TAXI firm V Cars must publicise its policies toward passengers with disabilities in the name of fairness.

Wheelchair user Michael Oliver, as we reveal today, has been using the company’s cars for several months without incident for his daily commuting.

Last week, however, he was charged £5 extra. According to V Cars he was asked for the premium because an estate car was sent and because his wheelchair wouldn’t fold. The company added that drivers had the option to offer a discount on the charge if they wished.

This explanation seems to raise rather more questions than it answers.

For example, if V Cars has a policy of charging passengers £5 extra for an estate car, are passengers advised of this fact when they book a vehicle?

For that matter, why are they charged £5 extra in the first place?
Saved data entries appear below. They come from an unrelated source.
First-principles data

ωB97M-V/SMD//B3LYP-D4 with no outer waters predicts that [MoOF3(H2O)2](aq) (distorted Oh, 2S+1 = 2) has a smallest WBI between Mo and a bonded F atom of 0.58, a maximum Mo–F Wiberg bond index of 0.61, a WBI for the terminal Mo–oxo bond of 1.99, a minimum Mo–water Wiberg bond order of 0.18 and a largest Wiberg index between molybdenum and any aqua ligand of 0.33.
ωB97M-V/SMD//B3LYP-D4 with no outer waters gives aqueous [MoF2(OH)2(H2O)2] (distorted octahedral, triplet) a smallest WBI between Mo and a bonded F atom of 0.55, a maximum Mo–F Wiberg bond index of 0.56, a minimum Mo–OH Wiberg bond order of 0.82, a largest Mo–O(hydroxo) Wiberg bond index of 0.89, a minimum Mo–water Wiberg bond order of 0.23 and a largest Wiberg index between molybdenum and any aqua ligand of 0.29.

Simulation summary

Q: What does DFT-PBEsol give for F6PbSn (R-3, no. 148) (window: 120 400)?
A: The maximum zone-center phonon frequency without the nonanalytic correction is 557 1/cm.

Q: What does DFT-r2SCAN give for As2BiO8Sb (Pm, no. 6)?
A: The maximum zone-center phonon frequency without the nonanalytic correction is 920 1/cm, the dominant Raman peak position (700–1400 cm⁻¹ window) is 810 1/cm, the scattering efficiency S of the strongest band at Raman shifts from 700 to 1400 cm⁻¹ is 84.8 10⁻⁹ per cm and steradian, the total Raman dS/dΩ (non-LO modes, 700–1400 cm⁻¹) is 350.4 10⁻⁹ per cm and steradian and the Raman area ratio A_peak/A_total (strongest peak within 700–1400 cm⁻¹ over full spectrum) is 6 %.

Task: estimate the DFT-r2SCAN result for monoclinic AlNbO4 (C2/m).
Answer: maximum zone-center phonon frequency without the nonanalytic correction 934 1/cm, dominant Raman peak position (120–400 cm⁻¹ window) 125 1/cm, scattering efficiency S of the strongest band at Raman shifts from 120 to 400 cm⁻¹ 61.7 10⁻⁹ per cm and steradian, total Raman dS/dΩ (non-LO modes, 120–400 cm⁻¹) 246.9 10⁻⁹ per cm and steradian and Raman area ratio A_peak/A_total (strongest peak within 120–400 cm⁻¹ over full spectrum) 6 %

Task: estimate the r2SCAN+rVV10 result for Al2BeS4 (I-4, no. 82).
Answer: maximum zone-center phonon frequency without the nonanalytic correction 552 1/cm, dominant Raman peak position (120–400 cm⁻¹ window) 246 1/cm, scattering efficiency S of the strongest band at Raman shifts from 120 to 400 cm⁻¹ 381.8 10⁻⁹ per cm and steradian, total Raman dS/dΩ (non-LO modes, 120–400 cm⁻¹) 713.5 10⁻⁹ per cm and steradian and Raman area ratio A_peak/A_total (strongest peak within 120–400 cm⁻¹ over full spectrum) 50 %

Q: What does DFT-r2SCAN give for Cs2F6Pd (Fm-3m, no. 225)?
A: The maximum zone-center phonon frequency without the nonanalytic correction is 587 1/cm, the frequency ω of the phonon with the highest Raman intensity is 220 1/cm, the dS/dΩ of the strongest Raman line with ω > 50 cm⁻¹ is 114.5 10⁻⁹ per cm and steradian, the total Raman scattering efficiency above 50 cm⁻¹ (excluding LO modes) is 274.3 10⁻⁹ per cm and steradian and the area of the strongest Raman peak normalized to the total area above 50 cm⁻¹ (LO phonons omitted) is 42 %.

Q: What does DFT-r2SCAN give for chromium diphosphide (Cmc2_1, no. 36)?
A: The maximum zone-center phonon frequency without the nonanalytic correction is 542 1/cm, the lowest optic-mode frequency ω_opt,min is 242 1/cm and the rms vibrational wavenumber is 327 1/cm.

Task: estimate the DFT-r2SCAN result for GdGeH2Ni (P6_3/mmc, no. 194).
Answer: maximum zone-center phonon frequency without the nonanalytic correction 1469 1/cm, lowest optic-mode frequency ω_opt,min 96 1/cm and vibrational frequency of hydrogen moving in phase with its own copies 1046 1/cm

Q: What does DFT-r2SCAN give for KIO3 (I23)?
A: The maximum zone-center phonon frequency without the nonanalytic correction is 800 1/cm.

Task: estimate the DFT-r2SCAN result for Ba(ClO3)2·H2O (C2/c).
Answer: maximum zone-center phonon frequency without the nonanalytic correction 3717 1/cm, dominant Raman peak position (700–1400 cm⁻¹ window) 937 1/cm, scattering efficiency S of the strongest band at Raman shifts from 700 to 1400 cm⁻¹ 101.4 10⁻⁹ per cm and steradian, total Raman dS/dΩ (non-LO modes, 700–1400 cm⁻¹) 203.3 10⁻⁹ per cm and steradian and Raman area ratio A_peak/A_total (strongest peak within 700–1400 cm⁻¹ over full spectrum) 26 %
In the lab, it shows a highest zone-centre phonon of 3582 cm⁻¹ (90 K, vibrational spectroscopy).

Task: estimate the DFT-r2SCAN result for CsNbB2O6 (Cm).
Answer: maximum zone-center phonon frequency without the nonanalytic correction 1370 1/cm, dominant Raman peak position (120–400 cm⁻¹ window) 245 1/cm, scattering efficiency S of the strongest band at Raman shifts from 120 to 400 cm⁻¹ 201.7 10⁻⁹ per cm and steradian, total Raman dS/dΩ (non-LO modes, 120–400 cm⁻¹) 321.1 10⁻⁹ per cm and steradian and Raman area ratio A_peak/A_total (strongest peak within 120–400 cm⁻¹ over full spectrum) 22 %

Q: What does r2SCAN+rVV10 give for hydrophilite (calcium chloride)?
A: The maximum zone-center phonon frequency without the nonanalytic correction is 254 1/cm, the frequency ω of the phonon with the highest Raman intensity is 213 1/cm, the dS/dΩ of the strongest Raman line with ω > 50 cm⁻¹ is 13.1 10⁻⁹ per cm and steradian, the total Raman scattering efficiency above 50 cm⁻¹ (excluding LO modes) is 48.2 10⁻⁹ per cm and steradian and the area of the strongest Raman peak normalized to the total area above 50 cm⁻¹ (LO phonons omitted) is 27 %.

Task: estimate the DFT-r2SCAN result for AlB4Ti (Immm, no. 71).
Answer: maximum zone-center phonon frequency without the nonanalytic correction 972 1/cm, lowest optic-mode frequency ω_opt,min 239 1/cm and rms vibrational wavenumber 577 1/cm

Task: estimate the DFT-r2SCAN result for Sr2HgF6 (Immm).
Answer: maximum zone-center phonon frequency without the nonanalytic correction 350 1/cm, dominant Raman peak position (120–400 cm⁻¹ window) 350 1/cm, scattering efficiency S of the strongest band at Raman shifts from 120 to 400 cm⁻¹ 32.9 10⁻⁹ per cm and steradian, total Raman dS/dΩ (non-LO modes, 120–400 cm⁻¹) 105.8 10⁻⁹ per cm and steradian and Raman area ratio A_peak/A_total (strongest peak within 120–400 cm⁻¹ over full spectrum) 22 %

Q: What does r2SCAN+rVV10 give for bromine trifluoride (Cmc2_1, no. 36)?
A: The maximum zone-center phonon frequency without the nonanalytic correction is 639 1/cm, the dominant Raman peak position (120–400 cm⁻¹ window) is 216 1/cm, the scattering efficiency S of the strongest band at Raman shifts from 120 to 400 cm⁻¹ is 226.9 10⁻⁹ per cm and steradian, the total Raman dS/dΩ (non-LO modes, 120–400 cm⁻¹) is 816.1 10⁻⁹ per cm and steradian and the Raman area ratio A_peak/A_total (strongest peak within 120–400 cm⁻¹ over full spectrum) is 13 %.

Task: estimate the r2SCAN+rVV10 result for Cl2PRbS2 (C2/c, no. 15).
Answer: maximum zone-center phonon frequency without the nonanalytic correction 713 1/cm

Q: What does DFT-r2SCAN give for lanthanum niobate (I4_1/a, no. 88)?
A: The maximum zone-center phonon frequency without the nonanalytic correction is 807 1/cm, the dominant Raman peak position (700–1400 cm⁻¹ window) is 807 1/cm, the scattering efficiency S of the strongest band at Raman shifts from 700 to 1400 cm⁻¹ is 295.6 10⁻⁹ per cm and steradian, the total Raman dS/dΩ (non-LO modes, 700–1400 cm⁻¹) is 295.6 10⁻⁹ per cm and steradian and the Raman area ratio A_peak/A_total (strongest peak within 700–1400 cm⁻¹ over full spectrum) is 24 %.
In the lab, LaNbO4 (C2/c) shows a highest zone-centre phonon of 803 cm⁻¹ (at room temperature, by Raman spectroscopy, on a polycrystal).

Task: estimate the DFT-r2SCAN result for H3MoTi (Cmme, no. 67).
Answer: maximum zone-center phonon frequency without the nonanalytic correction 1543 1/cm, lowest optic-mode frequency ω_opt,min 117 1/cm and vibrational frequency of hydrogen moving in phase with its own copies 1331 1/cm

Task: estimate the DFT-r2SCAN result for As2Cu4Na (R-3m, no. 166).
Answer: maximum zone-center phonon frequency without the nonanalytic correction 230 1/cm, lowest optic-mode frequency ω_opt,min 61 1/cm and vibrational frequency of sodium moving in phase with its own copies 126 1/cm

Task: estimate the DFT-r2SCAN result for H4IrK (P4/mmm, no. 123).
Answer: maximum zone-center phonon frequency without the nonanalytic correction 2126 1/cm and lowest optic-mode frequency ω_opt,min -692 1/cm

Task: estimate the DFT-r2SCAN result for scheelite-type strontium molybdate.
Answer: maximum zone-center phonon frequency without the nonanalytic correction 902 1/cm, dominant Raman peak position (120–400 cm⁻¹ window) 326 1/cm, scattering efficiency S of the strongest band at Raman shifts from 120 to 400 cm⁻¹ 148.5 10⁻⁹ per cm and steradian, total Raman dS/dΩ (non-LO modes, 120–400 cm⁻¹) 379.4 10⁻⁹ per cm and steradian and integrated intensity of the strongest Raman peak between 120 and 400 cm⁻¹ relative to the total above 50 cm⁻¹ (LO modes excluded) 17 %
In the lab, SrMoO4 (I41/a) shows a highest zone-centre phonon of 888 cm⁻¹ (spontaneous Raman).

Q: What does DFT-r2SCAN give for sodium molybdate (Fd-3m, no. 227)?
A: The maximum zone-center phonon frequency without the nonanalytic correction is 910 1/cm, the dominant Raman peak position (120–400 cm⁻¹ window) is 309 1/cm, the scattering efficiency S of the strongest band at Raman shifts from 120 to 400 cm⁻¹ is 100.9 10⁻⁹ per cm and steradian, the total Raman dS/dΩ (non-LO modes, 120–400 cm⁻¹) is 119.7 10⁻⁹ per cm and steradian and the Raman area ratio A_peak/A_total (strongest peak within 120–400 cm⁻¹ over full spectrum) is 39 %.
As measured, Na2MoO4 (Fd-3m) has a highest zone-centre phonon of 888 cm⁻¹ (cubic spinel, powder, 300 K, Raman spectroscopy).

Task: estimate the DFT-r2SCAN result for lanthanum oxyhydride (F-43m, no. 216).
Answer: maximum zone-center phonon frequency without the nonanalytic correction 951 1/cm, dominant Raman peak position (120–400 cm⁻¹ window) 265 1/cm, scattering efficiency S of the strongest band at Raman shifts from 120 to 400 cm⁻¹ 322.7 10⁻⁹ per cm and steradian, total Raman dS/dΩ (non-LO modes, 120–400 cm⁻¹) 322.7 10⁻⁹ per cm and steradian and Raman area ratio A_peak/A_total (strongest peak within 120–400 cm⁻¹ over full spectrum) 52 %

Q: What does r2SCAN+rVV10 give for Sb3O3(BO3) (R3)?
A: The maximum zone-center phonon frequency without the nonanalytic correction is 1221 1/cm, the dominant Raman peak position (120–400 cm⁻¹ window) is 380 1/cm, the scattering efficiency S of the strongest band at Raman shifts from 120 to 400 cm⁻¹ is 285.0 10⁻⁹ per cm and steradian, the total Raman dS/dΩ (non-LO modes, 120–400 cm⁻¹) is 865.4 10⁻⁹ per cm and steradian and the Raman area ratio A_peak/A_total (strongest peak within 120–400 cm⁻¹ over full spectrum) is 24 %.

Q: What does DFT-r2SCAN give for yttrium oxychloride (R-3m, no. 166)?
A: The maximum zone-center phonon frequency without the nonanalytic correction is 515 1/cm, the dominant Raman peak position (120–400 cm⁻¹ window) is 164 1/cm, the scattering efficiency S of the strongest band at Raman shifts from 120 to 400 cm⁻¹ is 145.4 10⁻⁹ per cm and steradian, the total Raman dS/dΩ (non-LO modes, 120–400 cm⁻¹) is 193.5 10⁻⁹ per cm and steradian and the Raman area ratio A_peak/A_total (strongest peak within 120–400 cm⁻¹ over full spectrum) is 45 %.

Charging extra for, say, a people-carrier would make sense as people carriers can seat more passengers, but estate cars tend to have no more seating than saloons.

One thing is for sure: whatever the policies involved, the net outcome is that a wheelchair user has apparently been obliged to pay more for a taxi journey than a non-wheelchair user might have expected to pay.
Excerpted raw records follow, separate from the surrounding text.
[PBEsol] CoPtSi4(11-20) slab [R-3m], film thickness 3.9 Å: E_surf = 1.59 J/m²
[WC] sodium chloride (NaCl), (110) surface plane, film thickness 18.1 Å (remark: doubtful: it includes the strain energy of another functional's geometry): E_surf = 0.33 J/m²; vs observed: NaCl (Fm-3m): surface energy = 0.3 J/m² (experimental)
[PBEsol] Ga2AlAs3 [P3m1], (11-20) surface, 4.1 Å film: VBM depth below vacuum = 5.40 eV
[PBE] NiCuAl2 [P4/mmm], (110) surface, 4.1 Å film: E_surf = 1.29 J/m²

DFT results

1. monoclinic AuK3RbICl2 (space group Pm, monoclinic): r²SCAN maximum zone-centre vibrational frequency of the computational cell 146.3 cm⁻¹, ΔH_mix relative to Rb4AuICl2 (P2/m) and K4AuICl2 (P2/m) 4.653 meV/atom
2. orthorhombic MoHfCN (space group Pmn21, orthorhombic): r2SCAN+D3(BJ) average DOS within approximately ±0.2 eV of the Fermi level 0.522 states/eV per atom
3. orthorhombic Al2Zn4Ba2SiGe (space group Amm2, orthorhombic), ε_[001] = -2.25%, uniaxial: HSE mean atomic volume 21.8 Å³/atom
4. tetragonal indium gallium arsenide InGa5As6 (space group P-4m2, tetragonal): r²SCAN lattice parameter along the a axis 4.054 Å, c 17.27 Å, calculated density 5.342 g/cm3, average nearest-neighbor distance 2.474 Å
5. rhombohedral lanthanum copper silicide LaCuSi2 (space group R-3m, rhombohedral): PET-OMAD-S (machine-learned potential) K_0 92 GPa
6. ZrTe2 (space group Fd-3m): r²SCAN calculated density 5.906 g/cm3, average nearest-neighbor distance 2.918 Å, lattice parameter along the a axis 11.59 Å, average distance from the Zr site to its 6 nearest neighbors 2.918 Å; vs experimental value: ZrTe2 (P-3m1): density 6.38 g/cm³
7. orthorhombic ZnSiN2, -0.5% equibiaxial strain in (001): MACE-MPA-0 (machine-learned potential) mean atomic volume 10.5 Å³/atom
8. monoclinic In2Na2TeSe3 (space group C2, monoclinic): r²SCAN lowest zone-center optical phonon frequency (negative if imaginary) 46.65 cm⁻¹
9. trigonal indium gallium aluminum arsenide In2GaAlAs4 (space group P3m1, trigonal): HSE E_f -0.42 eV atom⁻¹
10. hexagonal GaInSSe (space group P63mc, hexagonal): PET-MAD-S 1.6+D3(BJ) (machine-learned potential) mean atomic volume 25.3 Å³/atom
11. monoclinic sodium silver niobium oxide NaAgNb6O16 (space group C2, monoclinic): r²SCAN mean atomic volume 12.4 Å³/atom
12. CsNa2SbSe3S (space group Cm): SOGGA11 (remark: doubtful: it includes the strain energy of another functional's geometry) E_f -0.59 eV atom⁻¹
13. rhombohedral gallium sulfide GaS (space group R-3m, rhombohedral), ε_[0001] = -1.5%, uniaxial: rev-vdW-DF2 (remark: without LO-TO splitting) highest optical phonon frequency at Γ 354 cm⁻¹; vs experimental value: GaS (3R rhombohedral R-3m): highest zone-centre phonon 362 cm⁻¹ (film, Raman)
14. L21 InAu2Hf: r²SCAN mean atomic volume 19.1 Å³/atom; vs experimental value: volume 17.28 Å³/atom (diffraction)
15. tetragonal intermetallic AgAl4 (space group I4/mmm, tetragonal), in the CuAl4 lattice: GGA-PBEsol average nearest-neighbor distance 2.736 Å, average distance from the Ag site to its 12 nearest neighbors 2.763 Å
16. monoclinic Sc6P3TeSe2 (space group C2/m, monoclinic): r²SCAN mean atomic volume 20.4 Å³/atom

If the driver indeed had the option to waive the charge but failed to do so, then they are a mean-spirited specimen indeed, and perhaps not the sort of person a taxi company should be employing in 2015.

At the very least, their conduct toward Mr Oliver has cast the firm in the kind of negative light that can harm trade, and which might impact the livelihoods of blameless drivers who would not dream of behaving in such a way.

V Cars would be well advised to clear the air.